"The hope is to stop these sales altogether," said Seth Binder, advocacy officer at the Project on Middle East Democracy, who spearheaded the effort.
"But if that is not possible in the short term, this sends an important signal to the incoming Biden administration that there is a diverse group of organizations that oppose delivery of these weapons."
The letter, sent to US lawmakers and the State Department, said the planned arms sale would fuel continued harm to civilians and exacerbate humanitarian crises due to conflicts in war-wracked Yemen and Libya.
Signatories include human rights organizations from the region, including the Cairo Institute for Human Rights Studies and Mwatana for Human Rights.
The US-UAE arms deal includes F-35 fighter jets, Reaper drones, air-to-air and air-to-ground missiles, and more than 14,000 bombs.
The sale was approved following a US-brokered agreement in September in which the UAE agreed to normalize relations with Israel.
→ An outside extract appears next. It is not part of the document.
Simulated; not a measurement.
{"formula": "V5B2S", "space_group": "I4/mcm", "property": "orbital make-up of the electronic states", "method": {"name": "r²SCAN, with Löwdin's projections of the states", "program": "our DFT code", "known_error": "In our tests on 61 crystals, our DFT code and VASP agreed within 0.05 eV on a centre and 1 point on a share nine times in ten, but another choice of orbitals often changes a share by 10 to 60% of itself, and typically moves a centre by 0.1 eV, or by 0.3 for an early metal's d and 0.7 for a metal's p."}, "notes": ["Our DFT code projects the states on free atoms' orbitals, made orthogonal by Löwdin's method, and our own script averages over energy, so counts and shares are approximate.", "A shell's centre is the mean energy of the middle 80% of its filled states, over all its element's atoms, and its marks are the means around their 10% and 90% points. Its count includes its share of the bonds, so a formally empty shell has one too.", "Energies are from the Fermi level, and states are counted down to −17 eV. A shell may have gaps between its marks, so its centre is a mean and needn't be a level. Weight in a distant band can pull a mark far out, and the centre too.", "Densities of states are of both spins, and are converged to about 5%, except beside narrow peaks and in dips. Those at the Fermi level are averaged over about 0.1 eV, so beside a steep edge they take in its tail.", "The rest of the states lies in shells that aren't named, such as most elements' outer s, or in no orbital, as between the atoms. Most metals' empty p shells aren't projected on, so their neighbours' counts and shares take in part of that weight."], "structure": {"cell": {"a": 5.682, "c": 10.5}, "sites": [["V", "4c", 0, 0, 0], ["V", "16l", 0.169, 0.669, 0.1409], ["B", "8h", 0.3843, 0.8843, 0], ["S", "4a", 0, 0, 0.25]], "relaxed_in": "r²SCAN", "starting_structure": "a guess, made by putting other elements into another crystal's structure, and relaxing or resizing it with learned potentials"}, "values": {"filled_shells": {"V 3d": {"electrons_per_atom": 4.0, "centre_eV": -2.42, "lower_mark_eV": -6.1, "upper_mark_eV": -0.8}, "B 2p": {"electrons_per_atom": 2.7, "centre_eV": -4.06, "lower_mark_eV": -7.5, "upper_mark_eV": -2.1}, "S 3p": {"electrons_per_atom": 4.3, "centre_eV": -7.28, "lower_mark_eV": -8.1, "upper_mark_eV": -5.3}}, "states_at_the_fermi_level_per_eV_per_atom": 0.5, "mean_states_per_eV_per_atom_in_ranges_from_the_fermi_level": {"−1.5 to 0 eV": 0.47, "−0.3 to 0 eV": 0.41, "0 to 0.3 eV": 0.53, "0 to 1.5 eV": 0.86}, "shares_at_the_fermi_level_percent": {"V 3d": 92, "B 2p": 3, "S 3p": 1, "the rest": 4}, "states_at_the_fermi_level_per_eV_per_atom_of_its_element": {"V 3d": 0.73, "B 2p": 0.06, "S 3p": 0.037}}, "ground_state": {"method": "r²SCAN", "program": "our DFT code", "energy_above_hull_meV_per_atom": 0, "magnetic_order": "none"}, "notes_on_the_results": {"notes": ["Within 1.5 eV of the Fermi level the density of states, per eV and atom and averaged over about 0.1 eV, is highest (1.23) at +1.35 eV. Within 1.5 eV of the Fermi level it is lowest (0.17) at −0.45 eV."]}, "run_times": {"this_property": ["Our DFT code, r²SCAN single point with density of states (16 atoms, 7×7×7 k-mesh, 13×13×13 k-mesh for the density of states): 20 s on 16 vCPUs (AMD EPYC)."]}}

Several US senators, including Murphy, earlier this month proposed legislation to halt the weapons sale to the UAE, setting up a showdown with President Donald Trump weeks before he is due to leave office.
Trump administration officials briefed the Senate Foreign Relations Committee about the deal on Monday evening.
Democratic Senator Chris Murphy, a sponsor of the resolutions of disapproval, responded later on Twitter: "Just a mind blowing number of unsettled issues and questions the Administration couldn't answer. Hard to overstate the danger of rushing this."
Murphy had said, "I support the normalization of relations between Israel and the United Arab Emirates, but nothing in that agreement requires us to flood the region with more weapons and facilitate a dangerous arms race."